* Work required
Give back exactly the stretch of data below from the line holding "When Sc2CoRu (space" through the line holding "We ran RPBE", both ends included, and leave the remaining lines out.

* Material supplied
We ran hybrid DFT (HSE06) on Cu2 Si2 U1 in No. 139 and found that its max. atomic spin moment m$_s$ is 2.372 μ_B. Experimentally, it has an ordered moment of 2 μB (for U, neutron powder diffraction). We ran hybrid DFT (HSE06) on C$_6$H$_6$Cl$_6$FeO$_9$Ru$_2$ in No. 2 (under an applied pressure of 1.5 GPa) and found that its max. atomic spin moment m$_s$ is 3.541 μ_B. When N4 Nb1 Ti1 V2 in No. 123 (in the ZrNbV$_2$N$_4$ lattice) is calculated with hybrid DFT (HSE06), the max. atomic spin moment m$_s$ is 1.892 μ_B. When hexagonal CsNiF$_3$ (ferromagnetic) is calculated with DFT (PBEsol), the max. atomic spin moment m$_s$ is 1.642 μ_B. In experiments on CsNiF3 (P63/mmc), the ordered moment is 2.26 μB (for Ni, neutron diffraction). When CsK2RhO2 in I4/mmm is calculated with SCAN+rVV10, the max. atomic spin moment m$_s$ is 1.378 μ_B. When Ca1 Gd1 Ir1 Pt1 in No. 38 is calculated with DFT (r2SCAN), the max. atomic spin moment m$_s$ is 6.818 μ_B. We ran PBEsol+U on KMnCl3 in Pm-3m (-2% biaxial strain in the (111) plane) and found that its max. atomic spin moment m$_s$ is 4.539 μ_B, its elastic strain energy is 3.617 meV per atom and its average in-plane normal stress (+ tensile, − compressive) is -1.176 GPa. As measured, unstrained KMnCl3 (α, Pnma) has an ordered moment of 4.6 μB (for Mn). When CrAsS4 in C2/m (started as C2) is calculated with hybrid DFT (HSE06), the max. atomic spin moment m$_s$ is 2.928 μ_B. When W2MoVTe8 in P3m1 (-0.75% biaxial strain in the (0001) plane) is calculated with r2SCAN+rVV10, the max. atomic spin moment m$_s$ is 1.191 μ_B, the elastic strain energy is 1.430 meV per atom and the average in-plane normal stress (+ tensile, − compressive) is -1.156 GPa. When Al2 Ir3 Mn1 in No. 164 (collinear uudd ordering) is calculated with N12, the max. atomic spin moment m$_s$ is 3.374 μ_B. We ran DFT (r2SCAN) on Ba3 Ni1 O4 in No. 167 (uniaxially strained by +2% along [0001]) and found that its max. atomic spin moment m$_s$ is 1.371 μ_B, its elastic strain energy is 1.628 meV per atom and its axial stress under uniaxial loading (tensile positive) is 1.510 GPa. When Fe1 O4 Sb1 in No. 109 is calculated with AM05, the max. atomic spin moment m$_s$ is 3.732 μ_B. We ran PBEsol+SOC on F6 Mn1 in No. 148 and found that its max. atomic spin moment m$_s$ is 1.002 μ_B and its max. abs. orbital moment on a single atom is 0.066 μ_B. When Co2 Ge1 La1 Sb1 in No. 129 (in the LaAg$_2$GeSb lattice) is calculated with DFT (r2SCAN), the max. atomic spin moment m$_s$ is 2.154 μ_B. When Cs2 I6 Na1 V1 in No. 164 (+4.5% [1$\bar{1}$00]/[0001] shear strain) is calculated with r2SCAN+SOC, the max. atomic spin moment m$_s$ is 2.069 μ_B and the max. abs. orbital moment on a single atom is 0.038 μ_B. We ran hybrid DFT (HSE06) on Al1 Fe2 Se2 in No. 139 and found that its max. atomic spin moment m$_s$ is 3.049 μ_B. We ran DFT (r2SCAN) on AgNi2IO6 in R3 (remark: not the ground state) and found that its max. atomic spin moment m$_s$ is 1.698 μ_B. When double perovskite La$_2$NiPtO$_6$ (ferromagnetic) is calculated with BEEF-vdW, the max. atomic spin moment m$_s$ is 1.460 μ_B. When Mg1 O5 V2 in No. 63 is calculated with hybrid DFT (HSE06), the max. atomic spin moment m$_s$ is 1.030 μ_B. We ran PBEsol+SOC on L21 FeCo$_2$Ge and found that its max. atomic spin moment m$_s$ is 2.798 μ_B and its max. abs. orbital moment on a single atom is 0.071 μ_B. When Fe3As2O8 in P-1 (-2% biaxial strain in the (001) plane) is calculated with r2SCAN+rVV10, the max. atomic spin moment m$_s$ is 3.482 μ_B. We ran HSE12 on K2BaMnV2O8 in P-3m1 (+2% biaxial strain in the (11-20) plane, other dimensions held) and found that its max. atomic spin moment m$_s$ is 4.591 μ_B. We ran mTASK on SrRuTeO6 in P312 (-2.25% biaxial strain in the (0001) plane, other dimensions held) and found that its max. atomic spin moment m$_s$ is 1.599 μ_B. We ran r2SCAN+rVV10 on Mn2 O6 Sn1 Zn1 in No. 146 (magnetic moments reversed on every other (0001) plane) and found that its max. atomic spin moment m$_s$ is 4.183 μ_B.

...

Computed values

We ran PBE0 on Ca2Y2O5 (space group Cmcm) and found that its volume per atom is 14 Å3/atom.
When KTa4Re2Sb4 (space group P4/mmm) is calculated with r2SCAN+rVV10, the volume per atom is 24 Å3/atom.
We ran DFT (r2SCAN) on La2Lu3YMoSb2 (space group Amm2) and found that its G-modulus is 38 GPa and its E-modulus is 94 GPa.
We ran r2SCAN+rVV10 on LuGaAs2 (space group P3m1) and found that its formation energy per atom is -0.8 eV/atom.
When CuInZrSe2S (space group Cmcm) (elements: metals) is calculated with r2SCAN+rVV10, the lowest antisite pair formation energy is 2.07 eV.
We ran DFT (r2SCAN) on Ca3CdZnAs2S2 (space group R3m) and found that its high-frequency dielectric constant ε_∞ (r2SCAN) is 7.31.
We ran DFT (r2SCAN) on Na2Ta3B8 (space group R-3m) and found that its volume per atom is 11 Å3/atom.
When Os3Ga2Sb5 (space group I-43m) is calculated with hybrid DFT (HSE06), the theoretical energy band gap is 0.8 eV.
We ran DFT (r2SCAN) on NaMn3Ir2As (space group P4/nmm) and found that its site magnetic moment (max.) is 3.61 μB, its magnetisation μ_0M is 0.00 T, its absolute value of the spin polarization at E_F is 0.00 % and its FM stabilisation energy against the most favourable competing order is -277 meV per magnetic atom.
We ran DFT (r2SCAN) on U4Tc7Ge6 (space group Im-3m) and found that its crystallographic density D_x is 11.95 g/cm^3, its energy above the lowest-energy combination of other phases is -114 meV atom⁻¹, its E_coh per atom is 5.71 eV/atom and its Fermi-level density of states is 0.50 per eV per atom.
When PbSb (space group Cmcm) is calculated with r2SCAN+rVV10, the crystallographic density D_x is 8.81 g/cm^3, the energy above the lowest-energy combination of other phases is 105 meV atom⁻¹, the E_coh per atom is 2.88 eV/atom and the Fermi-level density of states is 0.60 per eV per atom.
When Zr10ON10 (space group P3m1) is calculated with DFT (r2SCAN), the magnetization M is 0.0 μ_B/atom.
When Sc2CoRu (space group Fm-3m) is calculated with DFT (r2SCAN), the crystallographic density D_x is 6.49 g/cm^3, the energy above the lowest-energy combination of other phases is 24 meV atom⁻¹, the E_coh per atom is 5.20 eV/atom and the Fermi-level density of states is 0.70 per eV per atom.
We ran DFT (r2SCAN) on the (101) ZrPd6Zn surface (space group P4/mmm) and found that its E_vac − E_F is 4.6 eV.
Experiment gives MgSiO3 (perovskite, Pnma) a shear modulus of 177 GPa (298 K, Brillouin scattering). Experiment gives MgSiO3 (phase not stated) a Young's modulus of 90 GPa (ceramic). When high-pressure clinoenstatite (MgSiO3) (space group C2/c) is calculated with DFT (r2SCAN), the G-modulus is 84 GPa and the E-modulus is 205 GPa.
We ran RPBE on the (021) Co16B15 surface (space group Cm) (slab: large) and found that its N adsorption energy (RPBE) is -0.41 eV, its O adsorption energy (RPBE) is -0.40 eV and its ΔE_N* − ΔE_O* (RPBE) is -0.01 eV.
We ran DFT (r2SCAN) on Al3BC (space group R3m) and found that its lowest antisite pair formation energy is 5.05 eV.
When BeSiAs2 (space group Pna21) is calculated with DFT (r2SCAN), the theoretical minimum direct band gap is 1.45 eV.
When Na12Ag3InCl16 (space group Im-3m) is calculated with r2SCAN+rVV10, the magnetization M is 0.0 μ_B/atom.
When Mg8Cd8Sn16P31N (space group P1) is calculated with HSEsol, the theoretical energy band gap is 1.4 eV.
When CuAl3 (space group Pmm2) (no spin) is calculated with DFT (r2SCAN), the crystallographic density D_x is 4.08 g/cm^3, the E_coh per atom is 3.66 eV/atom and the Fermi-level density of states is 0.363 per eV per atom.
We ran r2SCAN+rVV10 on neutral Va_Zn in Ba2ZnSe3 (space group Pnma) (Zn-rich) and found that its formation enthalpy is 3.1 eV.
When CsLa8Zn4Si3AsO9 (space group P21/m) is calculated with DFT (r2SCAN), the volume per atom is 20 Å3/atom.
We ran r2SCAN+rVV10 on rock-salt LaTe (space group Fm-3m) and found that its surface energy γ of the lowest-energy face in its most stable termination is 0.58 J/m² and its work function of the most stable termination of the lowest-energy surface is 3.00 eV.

* Task answer
When Sc2CoRu (space group Fm-3m) is calculated with DFT (r2SCAN), the crystallographic density D_x is 6.49 g/cm^3, the energy above the lowest-energy combination of other phases is 24 meV atom⁻¹, the E_coh per atom is 5.20 eV/atom and the Fermi-level density of states is 0.70 per eV per atom.
We ran DFT (r2SCAN) on the (101) ZrPd6Zn surface (space group P4/mmm) and found that its E_vac − E_F is 4.6 eV.
Experiment gives MgSiO3 (perovskite, Pnma) a shear modulus of 177 GPa (298 K, Brillouin scattering). Experiment gives MgSiO3 (phase not stated) a Young's modulus of 90 GPa (ceramic). When high-pressure clinoenstatite (MgSiO3) (space group C2/c) is calculated with DFT (r2SCAN), the G-modulus is 84 GPa and the E-modulus is 205 GPa.
We ran RPBE on the (021) Co16B15 surface (space group Cm) (slab: large) and found that its N adsorption energy (RPBE) is -0.41 eV, its O adsorption energy (RPBE) is -0.40 eV and its ΔE_N* − ΔE_O* (RPBE) is -0.01 eV.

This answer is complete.